One of the best ways of understanding the interconnected nature of the global asset markets is to watch activity in the US Dollar. The US Dollar is the world’s reserve currency and most of the commonly traded commodities assets are priced in Dollars. This means that the overall trend in the greenback can have a major influence on assets like gold and oil. For example, if the Dollar is seen in a strong upward rally, spread betters will start to expect to see downside pressure in gold and oil. Commodities that are priced in Dollars will have an inversely correlated relationship to the Dollar.
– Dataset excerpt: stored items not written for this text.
AlCuAg in P3m1, at 6 GPa
functional: LDA
density of states N(E) averaged over approximately EF ± 0.2 eV: 0.288 states/eV per atom
mean Fermi velocity ⟨vF⟩: 9.263 10⁵ m/s

Pd3PtGe4 in Pm, on the lattice of PtNi3Ge4
functional: PBEsol
density of states N(E) averaged over approximately EF ± 0.2 eV: 0.234 states/eV per atom

CaGa2 in P63/mmc, -1% biaxial strain in the (0001) plane
functional: r2SCAN
density of states N(E) averaged over approximately EF ± 0.2 eV: 0.099 states/eV per atom
ΔE vs. the undeformed cell: 1.822 meV per atom
average of the two in-plane principal stresses (tension taken as positive): -1.423 GPa

WP2 in C2/m, -1.2% uniaxial strain along [001]
functional: r2SCAN
density of states N(E) averaged over approximately EF ± 0.2 eV: 0.288 states/eV per atom
ΔE vs. the undeformed cell: 2.168 meV per atom
uniaxial stress (+ tensile, − compressive): -3.685 GPa

Ge-I
functional: PBE
density of states N(E) averaged over approximately EF ± 0.2 eV: 0.015 states/eV per atom

Zr2HfN3 in I4/mmm
functional: PBEsol
density of states N(E) averaged over approximately EF ± 0.2 eV: 0.314 states/eV per atom

LuIr3B2 in P6/mmm
functional: PBEsol
remark: doubtful
density of states N(E) averaged over approximately EF ± 0.2 eV: 0.322 states/eV per atom

InLi2Sb in P4/mmm, +1.6% biaxial strain in the (001) plane
functional: PBEsol
density of states N(E) averaged over approximately EF ± 0.2 eV: 0.297 states/eV per atom

VTiSi2 in Pmmm
functional: PBE
density of states N(E) averaged over approximately EF ± 0.2 eV: 0.709 states/eV per atom
mean Fermi velocity ⟨vF⟩: 3.643 10⁵ m/s

Zn4PbSe5 in I4/mmm, at 4 GPa
functional: vdW-DF
density of states N(E) averaged over approximately EF ± 0.2 eV: 0.146 states/eV per atom

GaAg4Cu2Si in R-3m
functional: TPSS
density of states N(E) averaged over approximately EF ± 0.2 eV: 0.280 states/eV per atom

Si2CGe in Pmm2
functional: r2SCAN
density of states N(E) averaged over approximately EF ± 0.2 eV: 0.101 states/eV per atom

First-principles data

crystal  case  theory  remark  core-level C 1s binding-energy shift (relative to C bonded to 2 H, N and C in gaseous SiH2(NEt2)2) [eV]
dried amorphous SiO2, with strained, exposed Si and 1.4 free OH per nm²  C atom (in C4H10N; bonded to 2 H, N and C; one of 2 alike) of reacted SiH2(NEt2)2 (split into C4H12NSi (on O) and C4H10N (on Si)), coverage 0.69 per nm²  PBEsol ΔSCF on r2SCAN+rVV10 geometries  not checked against measurements; one small patch, and a learned potential made the glass; the surface is metastable, as it has a lower form; other products may be lower  0.00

We ran r²SCAN on H migration by the interstitial mechanism in Ti2AlN (P63/mmc) (at the highest saddle for diffusion in three dimensions, H next to 1 N) and found that its d_min(H-N) is 1.07 Å, its distance from H to the nearest ideal N lattice site is 0.97 Å and its H hop length is 4.08 Å.
When H_i diffusion in tantalum nitride (P-6m2) (at the highest saddle for diffusion along [001], H next to 1 N) is calculated with r²SCAN, the d_min(H-N) is 1.11 Å, the distance from H to the nearest ideal N lattice site is 1.12 Å and the H hop length is 2.89 Å.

Crystal & Symmetry & Case & expt. & Method & Volume [Å³/atom] \\
\hline
SrCu2O2 & I41/amd, no. 141 & -0.8% [110] uniaxial strain & - & r2SCAN meta-GGA & 14.5 \\
Ba2SrAs2 & P-3m1, no. 164 & biaxially strained by +0.75% in the (0001) plane & - & DFT-LDA & 34.2 \\
CsKSe & R-3m, no. 166 & - & - & DFT (PBEsol) & 42.1 \\
WIr & Cmmm, no. 65 & - & WIr (Pmma): volume = 14.78 Å³/atom (diffraction) & r2SCAN+SOC & 15.0 \\
Zn5CdTe6 & P31m, no. 157 & - & - & PET-OMAD-S (machine-learned potential) & 29.0 \\
BiSbTe3 & P2/m, no. 10 & external pressure of 1 GPa & - & r2SCAN+D3(BJ) & 32.9 \\
MgZn2SeTe2 & Imm2, no. 44 & - & - & PET-OMat-S (machine-learned potential) & 28.9 \\
Ta2O5 & Cmmm & - & Ta2O5 (Pmmm): volume = 12.73 Å³/atom (diffraction) & r2SCAN+D3(BJ)-ATM & 13.8 \\
SrCaO2 & R-3m, no. 166 & - & - & revTPSS & 15.6 \\
Cu2HgSiSeS2Te & Cm, no. 8 & -0.5% [100] uniaxial strain & - & HSE06 hybrid DFT & 22.4 \\
CsLiMgTe2 & I-4m2, no. 119 & - & - & WC & 32.7 \\
Ag2HgSnSTe3 & Cm & - & - & r2SCAN meta-GGA & 31.4 \\
ScB2C2 & I4/mcm, no. 140 & - & - & HSE06 hybrid DFT & 9.0 \\
ScPt2Zn & I4/mmm, no. 139 & -1.5% [100] uniaxial strain & - & HSE06 hybrid DFT & 15.6 \\
NbPd6Ga & P4/mmm, no. 123 & - & - & BEEF-vdW & 15.7 \\
SbGa3Se4TeS & Cm, no. 8 & - & - & HSE06 hybrid DFT & 28.8 \\
Mo2CuRh & P4/mmm, no. 123 & - & - & PET-MAD-S 1.6 (machine-learned potential) & 14.0 \\
Hf2AuC & R3m & - & - & DFT (PBEsol) & 16.0 \\
indium tantalate & F-43m, no. 216 & - & InTaO4 (P2/c): volume = 11.98 Å³/atom (diffraction) & DFT-LDA & 28.9 \\
Cu2HgSnS4 & I-42m & -0.75% biaxial strain in the (001) plane & - & r2SCAN meta-GGA & 21.2 \\
Sn2Si5Ge & Pm & - & - & r2SCAN meta-GGA & 23.9 \\
CaPdP & P63/mmc & - & - & rev-vdW-DF2 & 19.7 \\
TiZrWN3 & P-6, no. 174 & - & - & DFT (PBEsol) & 10.5 \\
Cd4Hg3S6Se & R3m, no. 160 & external pressure of 2 GPa & - & HSE06 hybrid DFT & 25.3 \\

Within HSE06@PBE, a (10-10)-oriented slab of gallium nitride (about 14 Å thick, with B for the outermost Ga) is found to have a computed E_gap of 3.2 eV.
the As1 In2 N1(11-20) surface in No. 156 (5.8 Å film) was studied in AM05, where its computed E_gap equals 0.4 eV.
CsRbH4P2O8 in Pm was studied in r2SCAN meta-GGA, where its computed E_gap equals 5.6 eV.
A freestanding sheet of ordered InSe0.5S0.5 in No. 160 (4 layers) was studied in DFT-LDA, where its computed E_gap equals 0.6 eV.
Measurements on bulk RbCl (NaCl type, Fm-3m) find a band gap of 8.2 eV. the B2 rubidium chloride(110) surface (13.7 Å film) was studied in LAK, where its computed E_gap equals 5.2 eV.
A freestanding sheet of indium monotelluride was studied in HSEsol, where its computed E_gap equals 2.4 eV.
Experiment gives bulk BN (h-BN, P63/mmc) a band gap of 5.9 eV (approximate). Within GGA-PBE, the w-boron nitride(10-10) surface (8.8 Å film) is found to have a computed E_gap of 3.7 eV.
Within SCAN, the ordered In0.5Ga0.25Al0.25N(11-20) surface in No. 160 (5.0 Å film) is found to have a computed E_gap of 0.8 eV.
Within GGA-PBEsol, the C2 P1 Ta1(11-20) surface in No. 160 (15.2 Å film) is found to have a computed E_gap of 0.0 eV.
As measured, bulk TiSi (Pnma) has a band gap of 0 eV (metallic, no gap). Within DFT-LDA, the (010) surface of FeB-type TiSi in Pnma (7.3 Å film) is found to have a computed E_gap of 0.0 eV.
Experiment gives AlAs (F-43m) a band gap of 2.16 eV (cubic, indirect). Within HSE06 hybrid DFT, zinc-blende AlAs in F-43m is found to have a computed E_gap of 2.1 eV.
A freestanding sheet of Bi1 Sb1 Te3 in No. 160 (2 layers) was studied in HSE06 hybrid DFT, where its computed E_gap equals 0.8 eV.
KSr2AsI2 in P-6m2 was studied in PBEsol+D3(BJ), where its computed E_gap equals 1.2 eV.
Measurements on LiNbO3 (R3c) find an optical gap of 3.8 eV (optical absorption). ferroelectric lithium niobate in No. 161 was studied in GGA-PBE, where its computed E_gap equals 3.5 eV.
A (110)-oriented slab of Sc1 Si4 V1 (about 8 Å thick (on the ordered crystal's own axes), with La for the outermost Sc) was studied in GGA-PBE, where its computed E_gap equals 0.0 eV.
ordered In0.75Ga0.25N in No. 6 was studied in r2SCAN meta-GGA, where its computed E_gap equals 0.2 eV.
As measured, bulk RuSb2 (Pnnm) has a band gap of 0.3 eV (powder, 300 K, thermal activation of conductivity). the marcasite-type ruthenium diantimonide(010) surface (10.0 Å film) was studied in GGA-PBEsol, where its computed E_gap equals 0.0 eV.
A freestanding sheet of Al1 H1 O1 S1 was studied in HSE06@PBE, where its computed E_gap equals 4.6 eV.
In experiments on InS (Pnnm), the band gap is 2.07 eV (β, orthorhombic, indirect). orthorhombic InS in Pnnm was studied in PBEsol0, where its computed E_gap equals 2.1 eV.
Experimentally, Bi2S3 (Pnma) has a band gap of 1.28 eV. Within HSE06@PBE, bismuth sulfide in No. 166 is found to have a computed E_gap of 1.3 eV.
Experiment gives InGaZnO4 (phase not stated) a band gap of 3.4 eV. Within HSE06@PBE, InGaZnO4 in R3m is found to have a computed E_gap of 2.9 eV.
the Al2 Co1 Cu1(010) surface in No. 65 (14.0 Å film) was studied in r2SCAN meta-GGA, where its computed E_gap equals 0.0 eV.
Experimentally, bulk MgF2 (P42/mnm) has a band gap of 12.0 eV. Within HSE06@PBE, the pyrite-type magnesium fluoride(001) surface (4.9 Å film) is found to have a computed E_gap of 8.1 eV.
Al1 B1 P2 in No. 187 was studied in r2SCAN meta-GGA, where its computed E_gap equals 1.1 eV.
{"formula": "free-standing rutile (P42/mnm) TiO2(110) slab with 4 cation layers", "case": "2×1 cell, with 5 H2O taken up on each face per 38 Å² cell", "xc": "r²SCAN+rVV10", "remark": "not checked against measurements", "diagonal component of the surface stress tensor along the 5.90 Å cell edge (tension positive) [N/m]": -0.05, "surface stress in the in-plane direction orthogonal to the 5.90 Å edge of the surface cell (positive values tensile) [N/m]": -0.23, "surface shear stress magnitude along the 5.90 Å cell vector [N/m]": 0.01}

Simulation summary

cubic NiHg (Pm-3m) (-0.75% (001) biaxial strain) was studied in r²SCAN, where its DOS near E_F (about ±0.2 eV) equals 0.593 states/eV per atom, its Fermi-surface average of v_F equals 5.649 10⁵ m/s, its E_strain equals 0.118 meV per atom and its mean in-plane stress σ_∥ (positive = tensile) equals -0.247 GPa.
TiTa2C3 (Immm) (on the lattice of HfTa2C3) was studied in HSE, where its DOS near E_F (about ±0.2 eV) equals 0.264 states/eV per atom.
Within HSE, tetragonal AlMnRh2 (P4/mmm) is found to have a DOS near E_F (about ±0.2 eV) of 0.233 states/eV per atom, a spin polarization around the Fermi energy of 0.00 % and a max. atomic spin moment m_s of 4.242 μB.
tetragonal Al2PtNi (P4/mmm) was studied in rVV10, where its DOS near E_F (about ±0.2 eV) equals 0.437 states/eV per atom and its Fermi-surface average of v_F equals 6.403 10⁵ m/s.
Within v2-sregTM, trigonal PtHfSSe3 (P3m1) (pressure: 6 GPa) is found to have a DOS near E_F (about ±0.2 eV) of 0.143 states/eV per atom.
Within r²SCAN, Mg4CuAl (I422) is found to have a DOS near E_F (about ±0.2 eV) of 0.374 states/eV per atom, an intraband plasma frequency ω_p (isotropic average) of 6.317 eV, a Drude ħω_p (ab-plane component) of 6.478 eV, a Drude plasma energy ħω_p along the c axis of 5.984 eV, a direction-averaged ρλ of 11.29 10⁻¹⁶ Ω m² and an ab-plane ρ × λ of 10.71 10⁻¹⁶ Ω m².
hexagonal InIr5 (P-62m) was studied in OFR2, where its DOS near E_F (about ±0.2 eV) equals 0.922 states/eV per atom.
Within r²SCAN, cubic MoVNb2 (Fm-3m) is found to have a DOS near E_F (about ±0.2 eV) of 1.250 states/eV per atom, a Fermi-surface average of v_F of 4.962 10⁵ m/s, an intraband plasma frequency ω_p (isotropic average) of 7.989 eV and a direction-averaged ρλ of 4.711 10⁻¹⁶ Ω m².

formula  symmetry  case  functional  E$_{vac}$ − E$_{VBM}$ [eV]  experiment
Zr3TiS8  R-3m  sheet, 1 layer  HSE06+D3  6.9  -
Br4 I2 Rb2 Ti1(010) surface  C2/m  3.7 Å film  N12-SX  6.5  -
ordered In$_{0.5}$Al$_{0.5}$Se(11$\bar{2}$0) surface  R3m  3.7 Å film  HISS  6.3  -
Ga5N2P2As  Imm2  (100) surface, 7.3 Å film  GAM  4.6  -
O3 Sr1 Tc1(110) surface  C2/m  10.4 Å film  MGGAC  3.9  -
trirutile-type NiTa$_{2}$O$_{6}$(001) surface  -  18.0 Å film  r2SCAN meta-GGA  7.0  -
Cd1 Cu1 Ga1 S3(010) surface  Cm  7.7 Å film  HSE06 hybrid DFT  6.0  -
Hg2Zn3Se4Te  Imm2  (010) surface, 4.2 Å film  DFT (PBEsol)  4.8  -
Hf2 Se6 Sn1  -  neutral vacancy on the Se sublattice in a sheet, 36-atom cell  DFT (PBEsol)  5.8  -
Cl1 Cs1 O2(100) surface  Cmcm  16.2 Å film  SOGGA  4.6  -
Ge2 Sn1(110) surface  Imma  11.9 Å film, hydrogen-capped  optB88-vdW  4.8  -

So it is reasonable to expect positive or negative for the Dollar to have the reverse impact on commodities. Can this correlation be enough to create new price trends on its own? Not usually. But if we think back to the financial crisis years following the market crash in 2008 it is possible to find an example where this occurred. Is the inverse correlation enough to influence more minor fluctuations in commodities prices? Absolutely. So it is almost always a good idea to have some sense of where the Dollar is headed before making taking on any significant positions in commodities trades.
Commodities Influence on Stocks
Of course, the Dollar is not the only asset spread better should be watching. Commodities themselves can have significant influence on stock values, as the prices for raw materials can have a significant impact on the ability for specific companies to generate strong earnings revenue. One of the best examples can be seen in oil prices, and this this is such a widely used energy product, changes here can influence more than simple oil company stocks.
Let’s say that oil prices are rising strongly. What influence would this have on oil stocks? What influence would likely be seen in the stock market as a whole? For oil stocks, a scenario like this would be bullish. Oil companies are in the business of selling oil, and higher prices mean that those companies will be able to charge more for their inventories. For stocks as a whole, the influence would be bearish. This is because most company will have higher energy costs, and regular consumers will have less expendable income to buy large items. This would be most relevant for spread betters that focus on the major stock benchmarks (for example, the FTSE 100, the S&P 500, or the German DAX).
Conclusion -- Don’t Neglect An Asset Class Just Because You Aren’t Trading It
The main point to remember here is that no asset class exists in a vacuum. Rising or falling asset prices in one area will have at least some influence on the others, so it is important to understand how these assets interact with one another. Is the correlation positive or negative? Is your asset priced in Dollars? Will rising energy prices influence a certain stock in a positive or negative way? These are critical questions that should be answered when defining your exit and entry levels in a spread betting trade.